Integration Test Coverage¶

Good Coverage¶

App mounting and structure (test_app.py)
Block creation and rendering (test_blocks.py)
Input handling and modes (test_input.py)
Keybindings (test_keybindings.py)
Screen opening/closing (test_screens.py)
Theme switching (test_themes.py)

Missing Integration Tests¶

AI response streaming and rendering
Agent mode multi-step execution
MCP tool discovery and execution
Session save/load/export
Provider switching
Context window management
File tree sidebar interaction

Critical Test Gaps¶

1. AI Executor (handlers/ai_executor.py)¶

Current: 3 tests Needed: 20+ tests

# Missing test scenarios:
- test_streaming_text_response
- test_streaming_with_thinking_extraction
- test_tool_call_approval_flow
- test_tool_call_rejection_flow
- test_agent_mode_iteration
- test_agent_mode_max_iterations
- test_agent_mode_cancellation
- test_context_building
- test_error_handling_during_stream
- test_token_usage_tracking
- test_cost_calculation

2. Provider Implementations (ai/*.py)¶

Current: 0 tests per provider Needed: Per-provider test files

# Each provider should test:
- test_validate_connection_success
- test_validate_connection_failure
- test_list_models
- test_generate_streaming
- test_generate_with_tools
- test_error_handling
- test_api_key_validation

3. Block Widgets (widgets/blocks/*.py)¶

Current: Integration only Needed: Unit tests for widget logic

# Missing widget tests:
- test_ai_response_block_rendering
- test_thinking_widget_toggle
- test_tool_accordion_expand_collapse
- test_iteration_widget_nested_tools
- test_command_block_exit_code_display

4. Context Manager (context.py)¶

Current: 0 tests Needed: Core functionality tests

# Missing context tests:
- test_build_messages_from_blocks
- test_context_truncation
- test_token_estimation
- test_message_ordering

Recommendations¶

Immediate Priority (Week 1)¶

Add context.py tests - Core functionality with no coverage
Expand ai_executor tests - Most complex code path
Add provider mock tests - Test with mocked HTTP responses

Short Term (Month 1)¶

Widget unit tests - Test block widget logic
Screen tests - Test modal screen interactions
Command tests - Test slash command handlers

Long Term¶

End-to-end tests - Full user flow testing
Performance tests - Streaming latency, UI responsiveness
Snapshot tests - UI regression detection

Test Infrastructure Notes¶

Existing Fixtures¶

Fixture	Scope	Purpose
`mock_home`	function	Temp home directory
`mock_storage`	function	Temp database
`temp_workdir`	function	Temp working directory
`running_app`	function	App with pilot
`mock_ai_components`	function (auto)	Mock AI/MCP

Missing Fixtures Needed¶

# Proposed new fixtures:

@pytest.fixture
def mock_provider():
    """Create a mock LLMProvider with streaming support."""
    pass

@pytest.fixture
def mock_streaming_response():
    """Generate mock StreamChunk sequence."""
    pass

@pytest.fixture
async def app_with_ai_response(running_app):
    """App with a completed AI response block."""
    pass

Test Organization¶

Current structure is good.

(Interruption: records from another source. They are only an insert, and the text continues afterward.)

Calculated properties

[MACE-MPA-0 (machine-learned potential)] wurtzite magnesium telluride (P63mc), (10-10) surface plane, thickness t = 16.0 Å: surface formation energy = 0.29 J/m²
[PBE] FeCoNi (P3m1), (11-20) surface, 10.0 Å film: surface formation energy = 2.12 J/m²
[LDA] gallium(III) antimonide (GaSb), (110) surface plane, thickness t = 17.1 Å: surface formation energy = 0.66 J/m²
[r2SCAN] orthorhombic ordered CdS0.8Se0.2 (Imm2), (100) surface plane, thickness t = 6.2 Å (remark: doubtful: it includes the strain energy of another functional's geometry): surface formation energy = 0.47 J/m²
[PBE] tetragonal PdNiGe (P4/nmm), (100) surface plane, thickness t = 3.6 Å: surface formation energy = 1.40 J/m²
[r2SCAN] trigonal Y3C2I (P-3m1), (11-20) surface plane, thickness t = 5.6 Å (remark: doubtful: it includes the strain energy of another functional's geometry): surface formation energy = 1.49 J/m²
[LDA] low cristobalite (silicon(IV) oxide), (001) surface plane, thickness t = 7.1 Å (remark: doubtful: it includes the strain energy of another functional's geometry): surface formation energy = 2.16 J/m² [expt.: SiO2 (phase not stated): mean surface energy = 0.307 J/m² (silica)]
[PBEsol] zinc blende cadmium monoxide, (110) surface plane, thickness t = 9.0 Å: surface formation energy = 0.82 J/m² [expt.: CdO (Fm-3m): mean surface energy = 0.5 J/m² (rough surface enthalpy from heat of dissolution of powder, heat of solution calorimetry)]
[PBE] monoclinic FeMoSi2 (P21), (001) surface plane, thickness t = 4.7 Å (remark: doubtful: it includes the strain energy of another functional's geometry): surface formation energy = 2.28 J/m²
[PBE] hexagonal zinc telluride (P63mc), (11-20) surface plane, thickness t = 8.7 Å: surface formation energy = 0.20 J/m² [expt.: ZnTe (F-43m): surface energy = 0.56 J/m² ((110) face, fracture energy, fracture experiments)]
[PET-OMat-S (machine-learned potential)] tetragonal CaCoNiAs2 (I-4m2), (100) surface plane, thickness t = 6.0 Å: surface formation energy = 0.92 J/m²
[PBE] orthorhombic CuZnSn (Fmmm), (110) surface plane, thickness t = 6.8 Å: surface formation energy = 0.61 J/m²
[MACE-MPA-0 (machine-learned potential)] rutile nickelous fluoride, (001) surface plane, thickness t = 6.1 Å: surface formation energy = 1.32 J/m²
[PBEsol] orthorhombic caesium triiodide (CsI3) (Pnma), (001) surface plane, thickness t = 15.1 Å: surface formation energy = 0.09 J/m²
[PBE] CuPt-ordered Ga2PAs (R3m), (11-20) surface, 6.0 Å film: surface formation energy = 0.67 J/m²
[revPBE] monoclinic ordered Sn0.5Ge0.5O2 (P21/c), (010) surface plane, thickness t = 4.6 Å: surface formation energy = 0.69 J/m²
[PET-OMat-S (machine-learned potential)] InGaAlP3 (Cm), (010) surface, 4.0 Å film: surface formation energy = 0.58 J/m²
[LDA] orthorhombic TiNbGe2 (Cmmm), (100) surface plane, thickness t = 5.4 Å (remark: doubtful: it includes the strain energy of another functional's geometry): surface formation energy = 2.14 J/m²
[RPBE] rhombohedral InBP2 (R3m), (11-20) surface plane, thickness t = 3.7 Å (remark: doubtful: it includes the strain energy of another functional's geometry): surface formation energy = -0.04 J/m²
[r2SCAN] MgZn2-type CaLi2, (10-10) surface plane, thickness t = 10.6 Å: surface formation energy = 0.53 J/m²
[EAM (force field)] bcc gold, (111) surface plane, thickness t = 13.1 Å: surface formation energy = 1.15 J/m² [expt.: Au (Fm-3m): mean surface energy = 1.35 J/m²]
[PBE+D3] trigonal ordered Mg0.5Hg0.5Se (P3m1), (11-20) surface plane, thickness t = 6.4 Å (remark: doubtful: it includes the strain energy of another functional's geometry): surface formation energy = 0.44 J/m²
[PBEsol] HfRe2 (P63/mmc), (10-10) surface, 4.5 Å film: surface formation energy = 3.29 J/m²
[PBE+SOC] SnC (Fm-3m), (001) surface, 4.7 Å film (remark: doubtful: it includes the strain energy of another functional's geometry): surface formation energy = 0.72 J/m²
[PBEsol] tetragonal ZrNi4As2 (P42/mnm), (001) surface plane, thickness t = 3.7 Å: surface formation energy = 1.75 J/m²
[r2SCAN] orthorhombic PbSi2Ge3 (Imm2), (010) surface plane, thickness t = 18.3 Å (remark: doubtful: it includes the strain energy of another functional's geometry): surface formation energy = 1.14 J/m²
[MACE-MPA-0 (machine-learned potential)] orthorhombic TiNbGe4 (F222), (110) surface plane, thickness t = 6.5 Å: surface formation energy = 1.46 J/m²
[LDA+U] monoclinic ordered Zr0.5Ti0.5O2 (Pc), (010) surface plane, thickness t = 15.0 Å (remark: doubtful: it includes the strain energy of another functional's geometry): surface formation energy = 1.96 J/m²
[r2SCAN] hexagonal CaCuP (P63/mmc), (11-20) surface plane, thickness t = 4.0 Å: surface formation energy = 1.16 J/m²
[PET-OMAD-S (machine-learned potential)] CdHgZn2S4 (P3m1), (11-20) surface, 9.8 Å film: surface formation energy = 0.30 J/m²
[LDA] monoclinic ordered Hf0.5Zr0.5O2 (P21/m), (010) surface plane, thickness t = 5.4 Å (remark: doubtful: it includes the strain energy of another functional's geometry): surface formation energy = 2.27 J/m²
[PBE+D3(BJ)] fcc caesium, (110) surface plane, thickness t = 16.1 Å (remark: doubtful: it includes the strain energy of another functional's geometry): surface formation energy = 0.09 J/m²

Suggested additions:

tests/
├── unit/
│   ├── widgets/          # NEW: Widget unit tests
│   │   ├── test_blocks.py
│   │   ├── test_sidebar.py
│   │   └── test_status_bar.py
│   └── ai/
│       ├── test_ollama.py    # NEW: Provider tests
│       └── test_anthropic.py
├── integration/
│   ├── test_ai_flow.py       # NEW: AI interaction tests
│   └── test_agent_flow.py    # NEW: Agent mode tests
└── e2e/                      # NEW: End-to-end tests
    └── test_user_flows.py

Coverage Goals¶

Milestone	Target	Timeline
Current	~45%	-
Phase 1	60%	2 weeks
Phase 2	75%	1 month
Phase 3	85%	2 months

Running Coverage¶

# Generate coverage report
uv run pytest --cov=. --cov-report=html --cov-report=term-missing

# View HTML report
open htmlcov/index.html

# Coverage for specific module
uv run pytest --cov=handlers --cov-report=term-missing tests/unit/handlers/